Archives

A Comparison of Landau-Ginzburg Models for Odd Dimensional Quadrics
by Clelia Pech   Konstanze Rietsch

Vol. 13 No. 3 (2018) P.249~P.291
 DOI: https://doi.org/10.21915/BIMAS.2018301 10.21915/BIMAS.2018301

ABSTRACT

In [25], the second author defined a Landau-Ginzburg model for homogeneous spaces $G/P$. In this paper, we reformulate this LG model in the case of the odd-dimensional quadric $X=Q_{2m-1}$. Namely we introduce a regular function $\mathcal{W}_{\mathrm{can}}$ on a variety $\check{X}_{\mathrm{can}}\times\mathbb{C}^*$, where $\check{X}_{\mathrm{can}}$ is the complement of a particular anticanonical divisor in the projective space $\mathbb{C}\mathbb{P}^{2m-1}=\mathbb{P}(H^*(X,\mathbb{C})^*)$. Firstly we prove that the Jacobi ring associated to $\mathcal{W}_{\mathrm{can}}$ is isomorphic to the quantum cohomology ring of the quadric, and that this isomorphism is compatible with the identification of homogeneous coordinates on $\check{X}_{\mathrm{can}}\subset \mathbb{C}\mathbb{P}^{2m-1}$ with elements of $H^*(X,\mathbb{C})$. Secondly we find a very natural Laurent polynomial formula for $\mathcal{W}_{\mathrm{can}}$ by restricting it to a 'Lusztig torus' in $\check{X}_{\mathrm{can}}$. Thirdly we show that the Dubrovin connection on $H^*(X,\mathbb{C}[q])$ embeds into the Gauss-Manin system associated to $\mathcal{W}_{\mathrm{can}}$ and deduce a flat section formula in terms of oscillating integrals.
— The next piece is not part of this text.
Simulation summary

When CH3C(NH)NH2(a) → CH3C(N)NH2(a) + H(a) on CoAl(110)-Al/Co is calculated with harmonic transition-state theory on RPBE//rev-vdW-DF2, the log₁₀ of the forward rate constant k_f (s⁻¹) at 200 °C is 8.9, the log₁₀ of the forward rate constant k_f (s⁻¹) at 300 °C is 9.7, the log₁₀ of the forward rate constant k_f (s⁻¹) at 400 °C is 10.2, the log10 of the reverse rate constant in s⁻¹ at 300 °C, per site at unit coverages is 0.9 and the log10 of the reactive sticking probability at 300 °C is -5.4.
When CHC(a) → C2(a) + H(a) on RhAl(110)-Al/Rh is calculated with harmonic transition-state theory on r²SCAN+rVV10//rev-vdW-DF2 (remark: the same calculation in rev-vdW-DF2 missed its lab check on barriers), the log₁₀ of the forward rate constant k_f (s⁻¹) at 200 °C is 1.7, the log₁₀ of the forward rate constant k_f (s⁻¹) at 300 °C is 3.7, the log₁₀ of the forward rate constant k_f (s⁻¹) at 400 °C is 5.1 and the log10 of the reverse rate constant in s⁻¹ at 300 °C, per site at unit coverages is 3.5.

Finally, we compare $(\check{X}_{\mathrm{can}},\mathcal{W}_{\mathrm{can}})$ with previous Landau-Ginzburg models defined for odd quadrics. Namely, we prove that it is a partial compactification of Givental's original LG model [10]. We show that our LG model is isomorphic to the Lie-theoretic LG model from [25]. Moreover it is birationally equivalent to an LG model introduced by Gorbounov and Smirnov [13], and it is algebraically isomorphic to Gorbounov and Smirnov's mirror for $Q_3$, implying a tameness property in that case.

KEYWORDS
Mirror Symmetry, quadrics, Lie theory, Gromov-Witten theory, quantum cohomology, Landau-Ginzburg model, Gauss-Manin system.

MATHEMATICAL SUBJECT CLASSIFICATION 2010
Primary: 14N35, 14M17, 14J33, 57T15.

MILESTONES

Revised : 2017-03-27
Accepted: 2017-10-22